PROBLEM DETAILS - With no edits of any kind, print each record that follows.

======== EXERCISE MATERIALS ========

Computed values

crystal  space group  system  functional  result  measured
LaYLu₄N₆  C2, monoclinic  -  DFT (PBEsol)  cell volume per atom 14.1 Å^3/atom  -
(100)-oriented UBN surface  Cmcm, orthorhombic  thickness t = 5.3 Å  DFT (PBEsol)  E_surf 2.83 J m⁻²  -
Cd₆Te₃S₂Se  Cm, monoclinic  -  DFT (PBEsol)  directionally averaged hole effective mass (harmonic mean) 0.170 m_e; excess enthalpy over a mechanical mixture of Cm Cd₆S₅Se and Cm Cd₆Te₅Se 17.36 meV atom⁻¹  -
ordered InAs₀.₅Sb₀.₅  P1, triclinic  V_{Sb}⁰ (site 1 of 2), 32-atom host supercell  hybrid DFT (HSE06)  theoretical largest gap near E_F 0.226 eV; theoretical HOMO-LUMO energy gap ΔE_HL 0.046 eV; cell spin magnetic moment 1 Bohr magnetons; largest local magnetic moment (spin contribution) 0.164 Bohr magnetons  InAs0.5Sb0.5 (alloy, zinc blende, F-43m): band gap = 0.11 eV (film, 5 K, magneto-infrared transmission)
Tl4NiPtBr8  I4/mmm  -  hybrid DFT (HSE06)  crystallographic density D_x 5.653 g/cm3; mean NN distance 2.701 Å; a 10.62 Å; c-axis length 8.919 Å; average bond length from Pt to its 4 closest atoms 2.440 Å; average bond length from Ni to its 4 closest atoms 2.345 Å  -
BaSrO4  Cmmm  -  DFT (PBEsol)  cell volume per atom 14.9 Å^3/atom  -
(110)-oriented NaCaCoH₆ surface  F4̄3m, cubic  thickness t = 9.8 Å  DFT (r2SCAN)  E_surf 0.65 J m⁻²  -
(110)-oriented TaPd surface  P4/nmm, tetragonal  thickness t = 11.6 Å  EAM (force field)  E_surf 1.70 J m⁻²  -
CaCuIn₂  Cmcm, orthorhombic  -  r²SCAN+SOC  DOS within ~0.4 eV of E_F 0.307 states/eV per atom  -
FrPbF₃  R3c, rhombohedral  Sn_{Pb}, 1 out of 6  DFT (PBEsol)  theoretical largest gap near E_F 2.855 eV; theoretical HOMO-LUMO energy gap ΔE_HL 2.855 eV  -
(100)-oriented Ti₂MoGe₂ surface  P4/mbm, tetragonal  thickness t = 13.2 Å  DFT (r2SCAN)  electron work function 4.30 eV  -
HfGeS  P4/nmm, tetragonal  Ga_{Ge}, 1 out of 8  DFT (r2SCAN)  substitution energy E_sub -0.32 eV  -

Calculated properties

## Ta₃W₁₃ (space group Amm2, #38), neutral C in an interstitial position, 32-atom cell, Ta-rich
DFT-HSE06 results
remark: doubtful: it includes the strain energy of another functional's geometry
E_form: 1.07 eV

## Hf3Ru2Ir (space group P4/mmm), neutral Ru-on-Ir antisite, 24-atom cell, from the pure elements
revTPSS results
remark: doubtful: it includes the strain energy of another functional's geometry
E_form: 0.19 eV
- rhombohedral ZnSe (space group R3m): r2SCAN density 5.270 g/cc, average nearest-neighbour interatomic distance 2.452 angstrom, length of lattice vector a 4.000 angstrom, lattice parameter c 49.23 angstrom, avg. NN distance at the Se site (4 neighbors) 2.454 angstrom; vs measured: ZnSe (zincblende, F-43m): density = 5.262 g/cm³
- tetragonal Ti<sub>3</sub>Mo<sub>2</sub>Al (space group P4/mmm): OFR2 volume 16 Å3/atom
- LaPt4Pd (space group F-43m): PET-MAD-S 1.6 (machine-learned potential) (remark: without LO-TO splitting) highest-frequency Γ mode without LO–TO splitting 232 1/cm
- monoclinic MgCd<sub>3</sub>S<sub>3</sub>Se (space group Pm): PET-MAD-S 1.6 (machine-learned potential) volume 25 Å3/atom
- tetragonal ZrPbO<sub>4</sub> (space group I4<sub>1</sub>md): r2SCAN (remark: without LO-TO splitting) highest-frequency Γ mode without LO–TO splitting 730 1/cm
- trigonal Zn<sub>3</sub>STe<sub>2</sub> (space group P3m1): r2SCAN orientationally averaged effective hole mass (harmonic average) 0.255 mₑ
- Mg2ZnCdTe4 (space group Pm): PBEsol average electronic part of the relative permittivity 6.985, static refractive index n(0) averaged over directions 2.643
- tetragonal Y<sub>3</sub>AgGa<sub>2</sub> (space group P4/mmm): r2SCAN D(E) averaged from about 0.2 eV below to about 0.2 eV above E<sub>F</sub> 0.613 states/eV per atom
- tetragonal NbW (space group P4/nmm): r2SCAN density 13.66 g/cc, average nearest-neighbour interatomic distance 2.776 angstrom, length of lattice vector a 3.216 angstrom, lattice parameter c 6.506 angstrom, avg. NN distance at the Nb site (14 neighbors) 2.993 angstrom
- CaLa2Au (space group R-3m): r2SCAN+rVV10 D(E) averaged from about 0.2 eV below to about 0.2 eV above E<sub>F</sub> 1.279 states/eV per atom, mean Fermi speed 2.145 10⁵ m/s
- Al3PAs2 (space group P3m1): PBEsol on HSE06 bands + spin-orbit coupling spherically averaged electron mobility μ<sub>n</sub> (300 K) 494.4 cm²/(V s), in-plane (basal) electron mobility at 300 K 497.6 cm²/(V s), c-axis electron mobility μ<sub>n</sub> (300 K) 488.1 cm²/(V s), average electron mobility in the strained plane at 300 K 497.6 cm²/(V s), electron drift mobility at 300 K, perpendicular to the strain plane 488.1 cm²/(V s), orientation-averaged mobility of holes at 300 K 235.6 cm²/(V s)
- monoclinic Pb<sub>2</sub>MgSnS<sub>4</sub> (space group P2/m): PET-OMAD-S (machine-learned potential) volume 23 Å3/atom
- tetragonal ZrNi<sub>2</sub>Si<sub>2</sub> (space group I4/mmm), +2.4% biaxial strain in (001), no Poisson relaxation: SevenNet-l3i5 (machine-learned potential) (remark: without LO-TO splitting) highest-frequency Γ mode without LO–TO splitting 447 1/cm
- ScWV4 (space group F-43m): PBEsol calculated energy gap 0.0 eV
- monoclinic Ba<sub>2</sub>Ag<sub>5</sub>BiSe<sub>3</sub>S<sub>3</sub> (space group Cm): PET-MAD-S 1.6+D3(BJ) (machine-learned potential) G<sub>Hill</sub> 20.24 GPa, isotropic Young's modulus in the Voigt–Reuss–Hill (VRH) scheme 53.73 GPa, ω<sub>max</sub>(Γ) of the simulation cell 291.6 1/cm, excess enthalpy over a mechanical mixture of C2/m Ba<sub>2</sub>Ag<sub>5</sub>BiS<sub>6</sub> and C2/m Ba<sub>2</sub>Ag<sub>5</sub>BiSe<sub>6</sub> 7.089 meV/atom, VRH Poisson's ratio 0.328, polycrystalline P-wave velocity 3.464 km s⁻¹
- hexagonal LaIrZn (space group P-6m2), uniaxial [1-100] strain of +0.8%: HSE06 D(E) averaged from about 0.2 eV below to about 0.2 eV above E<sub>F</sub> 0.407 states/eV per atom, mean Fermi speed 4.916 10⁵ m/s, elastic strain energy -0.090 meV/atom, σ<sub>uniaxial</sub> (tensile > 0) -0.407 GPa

========

COMPLETED EXERCISE -
Computed values

crystal  space group  system  functional  result  measured
LaYLu₄N₆  C2, monoclinic  -  DFT (PBEsol)  cell volume per atom 14.1 Å^3/atom  -
(100)-oriented UBN surface  Cmcm, orthorhombic  thickness t = 5.3 Å  DFT (PBEsol)  E_surf 2.83 J m⁻²  -
Cd₆Te₃S₂Se  Cm, monoclinic  -  DFT (PBEsol)  directionally averaged hole effective mass (harmonic mean) 0.170 m_e; excess enthalpy over a mechanical mixture of Cm Cd₆S₅Se and Cm Cd₆Te₅Se 17.36 meV atom⁻¹  -
ordered InAs₀.₅Sb₀.₅  P1, triclinic  V_{Sb}⁰ (site 1 of 2), 32-atom host supercell  hybrid DFT (HSE06)  theoretical largest gap near E_F 0.226 eV; theoretical HOMO-LUMO energy gap ΔE_HL 0.046 eV; cell spin magnetic moment 1 Bohr magnetons; largest local magnetic moment (spin contribution) 0.164 Bohr magnetons  InAs0.5Sb0.5 (alloy, zinc blende, F-43m): band gap = 0.11 eV (film, 5 K, magneto-infrared transmission)
Tl4NiPtBr8  I4/mmm  -  hybrid DFT (HSE06)  crystallographic density D_x 5.653 g/cm3; mean NN distance 2.701 Å; a 10.62 Å; c-axis length 8.919 Å; average bond length from Pt to its 4 closest atoms 2.440 Å; average bond length from Ni to its 4 closest atoms 2.345 Å  -
BaSrO4  Cmmm  -  DFT (PBEsol)  cell volume per atom 14.9 Å^3/atom  -
(110)-oriented NaCaCoH₆ surface  F4̄3m, cubic  thickness t = 9.8 Å  DFT (r2SCAN)  E_surf 0.65 J m⁻²  -
(110)-oriented TaPd surface  P4/nmm, tetragonal  thickness t = 11.6 Å  EAM (force field)  E_surf 1.70 J m⁻²  -
CaCuIn₂  Cmcm, orthorhombic  -  r²SCAN+SOC  DOS within ~0.4 eV of E_F 0.307 states/eV per atom  -
FrPbF₃  R3c, rhombohedral  Sn_{Pb}, 1 out of 6  DFT (PBEsol)  theoretical largest gap near E_F 2.855 eV; theoretical HOMO-LUMO energy gap ΔE_HL 2.855 eV  -
(100)-oriented Ti₂MoGe₂ surface  P4/mbm, tetragonal  thickness t = 13.2 Å  DFT (r2SCAN)  electron work function 4.30 eV  -
HfGeS  P4/nmm, tetragonal  Ga_{Ge}, 1 out of 8  DFT (r2SCAN)  substitution energy E_sub -0.32 eV  -

Calculated properties

## Ta₃W₁₃ (space group Amm2, #38), neutral C in an interstitial position, 32-atom cell, Ta-rich
DFT-HSE06 results
remark: doubtful: it includes the strain energy of another functional's geometry
E_form: 1.07 eV

## Hf3Ru2Ir (space group P4/mmm), neutral Ru-on-Ir antisite, 24-atom cell, from the pure elements
revTPSS results
remark: doubtful: it includes the strain energy of another functional's geometry
E_form: 0.19 eV
- rhombohedral ZnSe (space group R3m): r2SCAN density 5.270 g/cc, average nearest-neighbour interatomic distance 2.452 angstrom, length of lattice vector a 4.000 angstrom, lattice parameter c 49.23 angstrom, avg. NN distance at the Se site (4 neighbors) 2.454 angstrom; vs measured: ZnSe (zincblende, F-43m): density = 5.262 g/cm³
- tetragonal Ti<sub>3</sub>Mo<sub>2</sub>Al (space group P4/mmm): OFR2 volume 16 Å3/atom
- LaPt4Pd (space group F-43m): PET-MAD-S 1.6 (machine-learned potential) (remark: without LO-TO splitting) highest-frequency Γ mode without LO–TO splitting 232 1/cm
- monoclinic MgCd<sub>3</sub>S<sub>3</sub>Se (space group Pm): PET-MAD-S 1.6 (machine-learned potential) volume 25 Å3/atom
- tetragonal ZrPbO<sub>4</sub> (space group I4<sub>1</sub>md): r2SCAN (remark: without LO-TO splitting) highest-frequency Γ mode without LO–TO splitting 730 1/cm
- trigonal Zn<sub>3</sub>STe<sub>2</sub> (space group P3m1): r2SCAN orientationally averaged effective hole mass (harmonic average) 0.255 mₑ
- Mg2ZnCdTe4 (space group Pm): PBEsol average electronic part of the relative permittivity 6.985, static refractive index n(0) averaged over directions 2.643
- tetragonal Y<sub>3</sub>AgGa<sub>2</sub> (space group P4/mmm): r2SCAN D(E) averaged from about 0.2 eV below to about 0.2 eV above E<sub>F</sub> 0.613 states/eV per atom
- tetragonal NbW (space group P4/nmm): r2SCAN density 13.66 g/cc, average nearest-neighbour interatomic distance 2.776 angstrom, length of lattice vector a 3.216 angstrom, lattice parameter c 6.506 angstrom, avg. NN distance at the Nb site (14 neighbors) 2.993 angstrom
- CaLa2Au (space group R-3m): r2SCAN+rVV10 D(E) averaged from about 0.2 eV below to about 0.2 eV above E<sub>F</sub> 1.279 states/eV per atom, mean Fermi speed 2.145 10⁵ m/s
- Al3PAs2 (space group P3m1): PBEsol on HSE06 bands + spin-orbit coupling spherically averaged electron mobility μ<sub>n</sub> (300 K) 494.4 cm²/(V s), in-plane (basal) electron mobility at 300 K 497.6 cm²/(V s), c-axis electron mobility μ<sub>n</sub> (300 K) 488.1 cm²/(V s), average electron mobility in the strained plane at 300 K 497.6 cm²/(V s), electron drift mobility at 300 K, perpendicular to the strain plane 488.1 cm²/(V s), orientation-averaged mobility of holes at 300 K 235.6 cm²/(V s)
- monoclinic Pb<sub>2</sub>MgSnS<sub>4</sub> (space group P2/m): PET-OMAD-S (machine-learned potential) volume 23 Å3/atom
- tetragonal ZrNi<sub>2</sub>Si<sub>2</sub> (space group I4/mmm), +2.4% biaxial strain in (001), no Poisson relaxation: SevenNet-l3i5 (machine-learned potential) (remark: without LO-TO splitting) highest-frequency Γ mode without LO–TO splitting 447 1/cm
- ScWV4 (space group F-43m): PBEsol calculated energy gap 0.0 eV
- monoclinic Ba<sub>2</sub>Ag<sub>5</sub>BiSe<sub>3</sub>S<sub>3</sub> (space group Cm): PET-MAD-S 1.6+D3(BJ) (machine-learned potential) G<sub>Hill</sub> 20.24 GPa, isotropic Young's modulus in the Voigt–Reuss–Hill (VRH) scheme 53.73 GPa, ω<sub>max</sub>(Γ) of the simulation cell 291.6 1/cm, excess enthalpy over a mechanical mixture of C2/m Ba<sub>2</sub>Ag<sub>5</sub>BiS<sub>6</sub> and C2/m Ba<sub>2</sub>Ag<sub>5</sub>BiSe<sub>6</sub> 7.089 meV/atom, VRH Poisson's ratio 0.328, polycrystalline P-wave velocity 3.464 km s⁻¹
- hexagonal LaIrZn (space group P-6m2), uniaxial [1-100] strain of +0.8%: HSE06 D(E) averaged from about 0.2 eV below to about 0.2 eV above E<sub>F</sub> 0.407 states/eV per atom, mean Fermi speed 4.916 10⁵ m/s, elastic strain energy -0.090 meV/atom, σ<sub>uniaxial</sub> (tensile > 0) -0.407 GPa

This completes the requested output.